(422d) Thermodynamic Model for the Solubility of Light Hydrocarbons in Aqueous Sodium Chloride Solutions up to 600 K and 2 Kilobars, and 5 Nacl M

The solubility of at methane, ethane, and propane in aqueous sodium chloride solutions at high pressures, temperatures, in high ionic strength solutions has been correlated. We used Henry's Law to reproduce experimental data in the aqueous-rich phase, and the Soave-Redlich-Kwong equation of state for the hydrocarbon-rich phase. In our model, the chemical potential of the solute in brine is related to the chemical potential of the solute in the water through the salting-out coefficient.
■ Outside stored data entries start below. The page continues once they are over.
With r²SCAN, we obtain for rhombohedral Mg₄Pt₃ (space group R-3m, rhombohedral) a (ρλ)_max (worst transport axis) of 18.8 ×10⁻¹⁶ Ω m².

Calculations on rhombohedral GaGeSb (space group R-3m, rhombohedral) with r2SCAN+rVV10 yield a N(EF) including spin-orbit coupling of 0.05 per eV per atom.

Calculations on monoclinic Ca₄IrZn (space group C2/c, monoclinic) with r²SCAN (remark: metallic, and in good metals electrons carry most of the heat) yield a bulk-to-shear modulus ratio of 2.47, a longitudinal elastic wave velocity (vl) of 3.40 km s⁻¹, a sound velocity vT (shear mode) of 1.74 km s⁻¹, an average sound velocity of 1.95 km s⁻¹, a θD of 189 K and a minimum lattice contribution to the thermal conductivity of 0.41 W/m·K.

With r²SCAN, we obtain for La2Au3Sn (space group Pmm2) a nearest-neighbour Au–Sn distance of 2.74 Å, a shortest Au–Au distance of 2.78 Å and a nearest-neighbour La–Au distance of 3.25 Å.

Calculations on orthorhombic Rb₂BaCdP₂ (space group Pmc2₁, orthorhombic) with r2SCAN+rVV10 yield an electron effective mass along the a axis of 0.14 m0, a me* along c of 0.24 m0 and an electron effective mass along the b axis of 0.26 m0.

With r²SCAN, we obtain for tetragonal MoNi₁₂Al₃ (space group P4/mmm, tetragonal) a (ρλ)_max (worst transport axis) of 72.7 ×10⁻¹⁶ Ω m² and a current spin polarization of 13 %.

With r2SCAN+U, we obtain for monoclinic Sr₂ScMoO₆ (space group C2/m, monoclinic) a ΔHf of -3.12 eV/atom.

Calculations on tetragonal Ir₃Ga₂Al (space group P4/mmm, tetragonal) with r²SCAN yield a 5d orbital population per Ir atom (occupied states) of 8.1, a DOS-weighted average of E − EF over occupied Ir 5d states of -3.99 eV, a 4s orbital population per Ga atom (occupied states) of 1.0, a DOS-weighted average of E − EF over occupied Ga 4s states of -9.01 eV, a 4p orbital population per Ga atom (occupied states) of 2.2 and a DOS-weighted average of E − EF over occupied Ga 4p states of -5.86 eV.

With r2SCAN shifted to the HSE06 gap, we obtain for trigonal Na₂Ti(PO₄)₂ (space group P-3, trigonal) a direct optical absorption onset E_onset at 1 μm⁻¹ of 4.72 eV, a theoretical absorption onset relative to the band gap of 0.07 eV, a direct optical absorption onset E_onset at 10 μm⁻¹ of 4.75 eV, a linear absorption coefficient (direct transitions, 589 nm) of 0.00 per μm and a limiting efficiency of a 0.5-micrometre-thick solar cell based on the direct absorption spectrum of 0.0 %.

Calculations on trigonal KNaIrF₆ (space group P312, trigonal) with HSE yield a theoretical Eg (direct) of 2.19 eV.

With r²SCAN, we obtain for tetragonal LaNi₂BiAs (space group P4/nmm, tetragonal) a reflectivity at 450 nm of 41 %, a reflectivity at 550 nm of 47 %, a reflectivity at 633 nm of 50 % and a reflectivity at 650 nm of 49 %.

With r²SCAN, we obtain for Y3InO (space group P63/mmc) an average interband contribution to Im(ε) in the 800–2500 nm range of 23.

Calculations on trigonal Ba₂NiF₆ (space group P-3m1, trigonal) with r2SCAN+U yield a distance to the convex hull of 0.0 meV/atom and a ρ of 5.76 g/cc.

With r²SCAN, we obtain for hexagonal Y₃Au₅ (space group P-62m, hexagonal) an electric field gradient Vzz at Y of 4.59 ×10²¹ V/m² and an electric field gradient asymmetry η at the yttrium nucleus of 0.05.

Calculations on monoclinic Cs₃USe₄ (space group P2/c, monoclinic) with r2SCAN+rVV10 yield a me* along c of 21 m0.

Calculations on hexagonal perovskite caesium copper trichloride (space group P6₁22, hexagonal) with r2SCAN+U+rVV10 yield an average volume per atom of 26.4 A^3/atom. Experimentally, it has a volume of 26.94 Å³/atom (diffraction).

With r2SCAN+rVV10, we obtain for orthorhombic Ba₂AlBiSb (space group Pmmn, orthorhombic) an average Bader charge of Ba of 1.28 e, an average Bader charge of Al of 0.73 e, an average Bader charge of Bi of -1.47 e and an average Bader charge of Sb of -1.83 e.

With r²SCAN, we obtain for orthorhombic Zr₂Cu₅Zn₅ (space group Pmmm, orthorhombic) an absorption cross section per unit volume of a small sphere in water from 400 to 700 nm of 20 μm²/μm³ and an absorption cross section per unit volume of a small sphere in water from 700 to 1350 nm of 4.6 μm²/μm³.

With r²SCAN, we obtain for trigonal Pu₂O₂(CN₂) (space group P-3m1, trigonal) an average volume per atom of 15.3 A^3/atom.

With r²SCAN, we obtain for monoclinic Sr₂Pd₂Cu (space group C2/c, monoclinic) a ΔHf of -0.48 eV/atom.

With r²SCAN, we obtain for triclinic MgAg₅Au₅ (space group P-1, triclinic) a plasma frequency ωp of 6.06 eV, a vF,rms of 10.4 ×10⁵ m/s, a resistivity–mean free path product (ρλ) of 14.8 ×10⁻¹⁶ Ω m², a lowest plasma frequency ωp of 5.39 eV, a maximum plasma frequency of 6.69 eV and a product of resistivity and electron mean free path along the most favourable axis of 12.4 ×10⁻¹⁶ Ω m².

With r²SCAN, we obtain for tetragonal Pd₅InTe (space group P4/mmm, tetragonal) an average interband contribution to Im(ε) in the 800–2500 nm range of 45.

Calculations on orthorhombic La₂PdGe₃ (space group Fmmm, orthorhombic) with r²SCAN yield a real part ε1 of the complex permittivity for 633 nm light of 3.7 and an imaginary relative permittivity (2nk) at 633 nm of 17.

Calculations on tetragonal La₅Mg₄Al (space group P4/mmm, tetragonal) with r²SCAN yield a bulk modulus B0 of 36 GPa.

Calculated properties

the reaction PF3* → PF2* + F* on Ru(0001); r2SCAN+rVV10//rev-vdW-DF2 (remark: not checked against measurements); reaction energy with each species adsorbed separately -0.09 eV
amorphous Si3N4 film surface with NH2 and NH site densities of 4.3 and 4.3 nm⁻², respectively, reaction N-H* + Ru(tmm)(CO)3 → N-Ru(CO)3(tmm·H)* (Ru(tmm)(CO)3 = tricarbonyl(trimethylenemethane)ruthenium) at a full inhibitor layer of butylamine (bound by BuNH2 → C4H11N*; 1.7 per nm²), 1.16 nm² cell; HSE06-D3(BJ)//r2SCAN+rVV10 (remark: not checked against measurements; its edge-sharing tetrahedra may be unusually reactive; one patch of a glass that a learned potential made; other bonds change too; the slab has a lower form); reaction energy to the adsorbed products, relative to the separated reactants -0.77 eV
decomposition of H2O* to OH* + H* over silicon-terminated tetragonal MoSi2(112) with preadsorbed oxygen (12.1 atoms/nm²), 1.24 nm² cell; rev-vdW-DF2 (remark: not checked against measurements; the surface itself rearranges; the layer rearranges into a higher form than its reference, and a lower one may exist; the layer has a lower arrangement that the search missed; may include a further rebuilding of the surface); reaction energy with each species adsorbed separately -0.82 eV
AlH3Cl* + MoCl3* → MoHCl3* + AlH2Cl* on Mo(110); r2SCAN+rVV10//rev-vdW-DF2 (remark: this method puts whole depositions too far uphill; a bond is so stretched that an adsorbate may be little more than its pieces); reaction energy with each species adsorbed separately -1.07 eV
bond scission in CH3NH* to give CH3* and NH* on NiSi(010) with a mixed Ni–Si termination (axis convention b < a < c); rev-vdW-DF2 (remark: not checked against measurements); reaction energy with each species adsorbed separately -0.83 eV
the reaction W(CO)* → W* + CO* on W(110); optB88-vdW//rev-vdW-DF2 (remark: this method puts whole depositions too far uphill); reaction energy with each species adsorbed separately 0.08 eV
reaction HI* + O* → OH* + I* on Si-terminated CoSi2(111); RPBE//rev-vdW-DF2 (remark: not checked against measurements); reaction energy with each species adsorbed separately -1.56 eV
dissociation of adsorbed WOCl into WO* and Cl* on Si-terminated t-WSi2(112) (tetragonal); optB88-vdW//rev-vdW-DF2 (remark: this method puts whole depositions too far uphill); reaction energy with each species adsorbed separately 0.10 eV
elementary step CHCHCHCHCHCHO* + O* → CHCHCHCHCHCO* + OH* on Rh(111); rev-vdW-DF2 (remark: not checked against measurements); reaction energy with each species adsorbed separately -0.06 eV
Br-terminated Si(100)-(2×1), one Br per dimer atom, etch step (*Si)2(*SiBr)SiBr + Br2(g) → (*Si)2SiBr2 + *SiBr2 (Br2 breaking the Si-Si dimer bond), 1.18 nm² cell; HSE06-D3(BJ)//r2SCAN+rVV10 (remark: not checked against measurements; a ligand bridges two atoms, which the equation doesn't show); energy of reaction, separated reactants to product -0.06 eV
otherwise H-covered 4H-SiC(0001), reaction SiH4(g) → SiH3* + H* (dissociative adsorption) at two neighbouring top atoms (bare Si and bare Si), 0.98 nm² cell; r2SCAN+rVV10 (remark: not checked against measurements; its electronic state is in doubt); product energy referenced to the separated reactants -3.00 eV
the reaction SiFCH3* → CH3* + SiF* on Ir(111); RPBE//rev-vdW-DF2 (remark: not checked against measurements); reaction energy with each species adsorbed separately 0.00 eV
surface decomposition of AlH(CH3)2I* to AlH(CH3)2* + I* on the Al termination of θ-CuAl2(001); r2SCAN+rVV10//rev-vdW-DF2 (remark: this method puts whole depositions too far uphill); reaction energy with each species adsorbed separately -0.21 eV
the reaction SiFCH3* → CH3* + SiF* on Si-terminated TaSi2(10-12); optB88-vdW//rev-vdW-DF2 (remark: not checked against measurements); reaction energy with each species adsorbed separately -0.17 eV
amorphous Al2O3 with 7.2 OH per nm², carrying the product of Mo(C6H6)2 → Mo(C6H6)* + C6H6, reaction Mo(C6H6)* + H2 → MoH(C6H6·H)*, 1.11 nm² cell; optB88-vdW//r2SCAN+rVV10 (remark: not checked against measurements; one patch of a glass that a learned potential made; the precursor's own reaction is doubtful; the slab has a lower form); reaction energy to the adsorbed products, relative to the separated reactants 0.12 eV
otherwise clean Ge(001)-2×1, strained by −3.0% in its plane, reaction BH2* → BH* + H* (decomposition of an adsorbed fragment; the group's H moves to a surface Ge atom that is two bonds from its site, and its B atom bonds to a surface Ge atom that is bonded to its site) at the two atoms of one dimer (Ge-BH2 and Ge-H), 2.41 nm² cell; r2SCAN+rVV10 (remark: not checked against measurements; the surface rearranged as it relaxed); reaction energy ΔE 0.56 eV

## a-SiO₂ slab with 4.1 surface OH per nm², reaction O-H* + MoO2Cl2 → O-MoO2Cl* + HCl at a full inhibitor layer of hexamethyldisilazane (bound by SiMe3(NHSiMe3) + H* → SiC3H9* + SiC3H11N; 2.8 per nm²), 1.45 nm² supercell
r2SCAN+rVV10 results
remark: one patch of a glass that a learned potential made; the slab has a lower form
Bader charge of the reacting O atom at the transition state: -1.40 e
Bader charge of the reacting H atom at the transition state: 0.52 e
Bader charge of the reacting Mo atom at the transition state: 2.54 e
Bader charge of the reacting Cl atom at the transition state: -0.58 e

## hydroxylated monoclinic-phase ZrO₂ (1̄11), bridging OH site density 4.5 per nm², reaction O-H* + (O)2Zr(C5H5)(NMe2)* → (O)3Zr(C5H5)* + HNMe2 (later ligand exchange; following O-H* + ZrCp(NMe2)3 → O-Zr(C5H5)(NMe2)2* + HNMe2 and then O-H* + O-Zr(C5H5)(NMe2)2* → (O)2Zr(C5H5)(NMe2)* + HNMe2; the grafted Zr is bonded to three O of the surface), 1.33 nm² surface cell
r2SCAN+rVV10 results
Bader charge of the reacting O atom at the transition state: -1.28 e
Bader charge of the reacting H atom at the transition state: 0.55 e
Bader charge of the reacting N atom at the transition state: -1.20 e

## bare TiN(100), reaction [C2H3O2]* + Mo(PhEt)2 → [C2H3O2]Mo(PhEt)* + PhEt (Mo(PhEt)2 = bis(ethylbenzene)molybdenum) at a full inhibitor layer of acetic acid (bound by AcOH → C2H3O2* + ½ H2; 5.6 per nm²), 1.78 nm² cell
r2SCAN+rVV10 results
remark: a spectator ligand has slipped on or left its metal; an unconfirmed saddle
Bader charge of the reacting O atom at the transition state: -1.24 e
Bader charge of the reacting Mo atom at the transition state: 1.20 e

## aminated (001) monoclinic HfO₂ covered by 3.8 bridging NH₂ and 3.8 bridging OH per square nanometre, etch step *Hf + *OH + HF(g) → *Hf-F + H2O(g) (HF turning OH into H2O), 1.06 nm² surface cell
r2SCAN+rVV10 results
remark: the surface is metastable, as it has a lower form
Bader charge of the reacting O atom at the transition state: -1.35 e
Bader charge of the reacting F atom at the transition state: -0.78 e
Bader charge of the reacting H atom at the transition state: 0.68 e

## amorphous Si₂N₂O with surface coverages of 1.7 nm⁻² for NH₂, 3.4 nm⁻² for OH and 3.4 nm⁻² for NH, reaction O-H* + Si2H6 → O-SiH3* + SiH4, 1.18 nm² supercell
r2SCAN+rVV10 results
remark: one patch of a glass that a learned potential made; the slab has a lower form
Bader charge of the reacting O atom at the transition state: -1.57 e
Bader charge of the reacting H atom at the transition state: 0.53 e

## a-Si₃N₄ surface bearing 4.3 NH₂ groups and 4.3 NH groups per nm², reaction [C4H11O3Si]* + Ru(tmm)(CO)3 → [C4H11O3Si]Ru(tmm)(CO)2* + CO (Ru(tmm)(CO)3 = tricarbonyl(trimethylenemethane)ruthenium) at a full inhibitor layer of butyltrihydroxysilane (bound by Si(nBu)(OH)3 + NH2* → SiC4H11O3* + NH3; 3.4 per nm²), less one molecule per cell,, 1.16 nm² supercell
r2SCAN+rVV10 results
remark: one patch of a glass that a learned potential made; the reference layer relaxed to a lower form; the slab has a lower form
Bader charge of the reacting O atom at the transition state: -1.46 e
Bader charge of the reacting Ru atom at the transition state: 0.89 e
Bader charge of the reacting C atom at the transition state: 1.14 e

## a-Al₂O₃ slab with 7.2 surface OH per nm², reaction [C4H7O2]* + Mo(CO)6 → [C4H7O2]Mo(CO)5* + CO at a full inhibitor layer of butanoic acid (bound by nPrCOOH + OH* → C4H7O2* + H2O; 4.5 per nm²), less one molecule per cell,, 1.11 nm² supercell
r2SCAN+rVV10 results
remark: an unconfirmed saddle; one patch of a glass that a learned potential made; the reference layer relaxed to a lower form; the slab has a lower form
Bader charge of the reacting O atom at the transition state: -1.24 e
Bader charge of the reacting Mo atom at the transition state: 1.48 e
Bader charge of the reacting C atom at the transition state: 1.16 e

## hydroxylated bixbyite Y₂O₃(111) with 3.1 bridging OH/nm², reaction O-H* + MoO2Cl2 → O-MoO2Cl* + HCl (first ligand exchange), 1.94 nm² surface cell
r2SCAN+rVV10 results
Bader charge of the reacting O atom at the transition state: -1.16 e
Bader charge of the reacting H atom at the transition state: 0.57 e
Bader charge of the reacting Mo atom at the transition state: 2.59 e
Bader charge of the reacting Cl atom at the transition state: -0.70 e

## OH-covered Cu₂O(100) (5.6 bridging OH per nm²), a model for native Cu oxide, reaction O-H* + Ru(tmm)(CO)3 → O-Ru(CO)3(tmm·H)* (Ru(tmm)(CO)3 = tricarbonyl(trimethylenemethane)ruthenium) at a full inhibitor layer of 3-hexyne (bound by hexyne + H* → C6H11*; 2.8 per nm²), less one molecule per cell,, 1.43 nm² supercell
r2SCAN+rVV10 results
Bader charge of the reacting O atom at the transition state: -1.13 e
Bader charge of the reacting H atom at the transition state: 0.45 e
Bader charge of the reacting Ru atom at the transition state: 1.01 e
Bader charge of the reacting C atom at the transition state: -0.19 e

## bare Ru(0001), reaction H2O → OH* + H* (dissociative adsorption), 1.01 nm² cell
r2SCAN+rVV10 results
Bader charge of the reacting O atom at the transition state: -1.04 e
Bader charge of the reacting H atom at the transition state: 0.09 e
We ran r²SCAN+rVV10 on melt-quenched amorphous Si$_{0.91}$Sr$_{0.09}$O$_{0.472}$N$_{0.959}$ (remark: a learned potential made the glass; this method failed its lab check; its conductivities tend to be low) and found that its Allen-Feldman thermal conductivity (100 K) is 0.406 W/(m K), its Allen-Feldman thermal conductivity (150 K) is 0.645 W/(m K), its Allen-Feldman thermal conductivity (200 K) is 0.829 W/(m K), its Allen-Feldman thermal conductivity (250 K) is 0.968 W/(m K), its Allen-Feldman thermal conductivity (400 K) is 1.22 W/(m K) and its Allen-Feldman thermal conductivity (500 K) is 1.30 W/(m K).

We ran r²SCAN+rVV10 on amorphous Hf53Zr26Al13Ba8 oxynitride with 28% N (remark: a learned potential made the glass; this method failed its lab check; its conductivities tend to be low) and found that its Allen-Feldman thermal conductivity (100 K) is 0.377 W/(m K), its Allen-Feldman thermal conductivity (150 K) is 0.518 W/(m K), its Allen-Feldman thermal conductivity (200 K) is 0.626 W/(m K), its Allen-Feldman thermal conductivity (250 K) is 0.705 W/(m K), its Allen-Feldman thermal conductivity (400 K) is 0.835 W/(m K) and its Allen-Feldman thermal conductivity (500 K) is 0.876 W/(m K).

When amorphous La59Hf41 oxynitride with 28% N is calculated with r²SCAN+rVV10 (remark: a learned potential made the glass; this method failed its lab check; its conductivities tend to be low), the Allen-Feldman thermal conductivity (600 K) is 0.823 W/(m K).

When amorphous Hf68Si32 oxynitride with 22% N is calculated with r²SCAN+rVV10 (remark: a learned potential made the glass; this method failed its lab check; its conductivities tend to be low), the Allen-Feldman thermal conductivity (100 K) is 0.344 W/(m K), the Allen-Feldman thermal conductivity (150 K) is 0.465 W/(m K), the Allen-Feldman thermal conductivity (200 K) is 0.558 W/(m K), the Allen-Feldman thermal conductivity (250 K) is 0.628 W/(m K), the Allen-Feldman thermal conductivity (400 K) is 0.751 W/(m K) and the Allen-Feldman thermal conductivity (500 K) is 0.793 W/(m K).

We ran r²SCAN+rVV10 on amorphous Ga12Se74Te14 (remark: a learned potential made the glass; this method failed its lab check; its conductivities tend to be low) and found that its Allen-Feldman thermal conductivity (600 K) is 0.147 W/(m K).

We ran r²SCAN+rVV10 on amorphous Ta71Hf17Zr12 oxide (remark: a learned potential made the glass; this method failed its lab check; its conductivities tend to be low) and found that its Allen-Feldman thermal conductivity (100 K) is 0.368 W/(m K), its Allen-Feldman thermal conductivity (150 K) is 0.498 W/(m K), its Allen-Feldman thermal conductivity (200 K) is 0.594 W/(m K), its Allen-Feldman thermal conductivity (250 K) is 0.665 W/(m K), its Allen-Feldman thermal conductivity (400 K) is 0.788 W/(m K) and its Allen-Feldman thermal conductivity (500 K) is 0.828 W/(m K).

We ran r²SCAN+rVV10 on amorphous Si34Se66 (remark: a learned potential made the glass; this method failed its lab check; its conductivities tend to be low) and found that its Allen-Feldman thermal conductivity (100 K) is 0.131 W/(m K), its Allen-Feldman thermal conductivity (150 K) is 0.149 W/(m K), its Allen-Feldman thermal conductivity (200 K) is 0.160 W/(m K), its Allen-Feldman thermal conductivity (250 K) is 0.167 W/(m K), its Allen-Feldman thermal conductivity (400 K) is 0.178 W/(m K) and its Allen-Feldman thermal conductivity (500 K) is 0.180 W/(m K).

When melt-quenched amorphous 34.5SiO$_2$-14.9Ga$_2$O$_3$-28.7ZnO-21.8WO$_3$ (mol%) is calculated with r²SCAN+rVV10 (remark: a learned potential made the glass; this method failed its lab check; its conductivities tend to be low), the Allen-Feldman thermal conductivity (600 K) is 0.642 W/(m K).

We ran r²SCAN+rVV10 on melt-quenched amorphous 55.5La$_2$O$_3$-26.4Al$_2$O$_3$-18.2BaO (mol%) (remark: a learned potential made the glass; this method failed its lab check; its conductivities tend to be low) and found that its Allen-Feldman thermal conductivity (100 K) is 0.395 W/(m K), its Allen-Feldman thermal conductivity (150 K) is 0.519 W/(m K), its Allen-Feldman thermal conductivity (200 K) is 0.601 W/(m K), its Allen-Feldman thermal conductivity (250 K) is 0.655 W/(m K), its Allen-Feldman thermal conductivity (400 K) is 0.736 W/(m K) and its Allen-Feldman thermal conductivity (500 K) is 0.759 W/(m K).

When amorphous La54Y24Al22 oxynitride with 48% N is calculated with r²SCAN+rVV10 (remark: a learned potential made the glass; this method failed its lab check; its conductivities tend to be low), the Allen-Feldman thermal conductivity (100 K) is 0.390 W/(m K), the Allen-Feldman thermal conductivity (150 K) is 0.518 W/(m K), the Allen-Feldman thermal conductivity (200 K) is 0.606 W/(m K), the Allen-Feldman thermal conductivity (250 K) is 0.665 W/(m K), the Allen-Feldman thermal conductivity (400 K) is 0.752 W/(m K) and the Allen-Feldman thermal conductivity (500 K) is 0.778 W/(m K).

When melt-quenched amorphous Si$_{54}$C$_{46}$ (mass density 2.253 g cm⁻³) is calculated with r²SCAN+rVV10 (remark: a learned potential made the glass; this method failed its lab check; its conductivities tend to be low), the Allen-Feldman thermal conductivity (600 K) is 1.04 W/(m K).

When melt-quenched amorphous 51ZnO·49SnO$_2$ is calculated with r²SCAN+rVV10 (remark: a learned potential made the glass; this method failed its lab check; its conductivities tend to be low), the Allen-Feldman thermal conductivity (100 K) is 0.463 W/(m K), the Allen-Feldman thermal conductivity (150 K) is 0.610 W/(m K), the Allen-Feldman thermal conductivity (200 K) is 0.709 W/(m K), the Allen-Feldman thermal conductivity (250 K) is 0.777 W/(m K), the Allen-Feldman thermal conductivity (400 K) is 0.882 W/(m K) and the Allen-Feldman thermal conductivity (500 K) is 0.913 W/(m K).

These coefficients are obtained from Perturbation Theory considerations, the salting-out coefficient of methane, and the shift in the hydrocarbons' boiling temperature from the boiling temperature of methane. However, the idea is originally from Pawilkowski and Prausnitz (Pawilkowski, E. and Praunitz, J. 1983, Estimation of Stechenow costants for non-polar gases in common salts at moderate temperatures. Ind.Engng.Chem.Fundam,v.22, p. 86-90). The model reproduces all crucial phenomena, including three phase equilibria, of binary (gas-water) and ternary (gas-salt-water) vapor-liquid mixtures below the critical point of water. The experimental data reproduced is from more than 25 different sources, and covers a P-T space up to 2000 bars and temperatures over 600 K. The error in the predictions is less than 7%. At saturation pressure, the methane-water and ethane-water solubility minima occurs at 367 K, whereas the propane-water's occurs at 375 K. We predict that the solubility of these gases in NaCl brines, also at saturation pressure, have their maximum at these same temperatures, regardless of the salt concentration. Our model represents an easy mean to estimate the phase behavior and solubility of light hydrocarbons in the presence of NaCl in solution, at temperatures, pressures, and salt concentrations where no experimental data is available.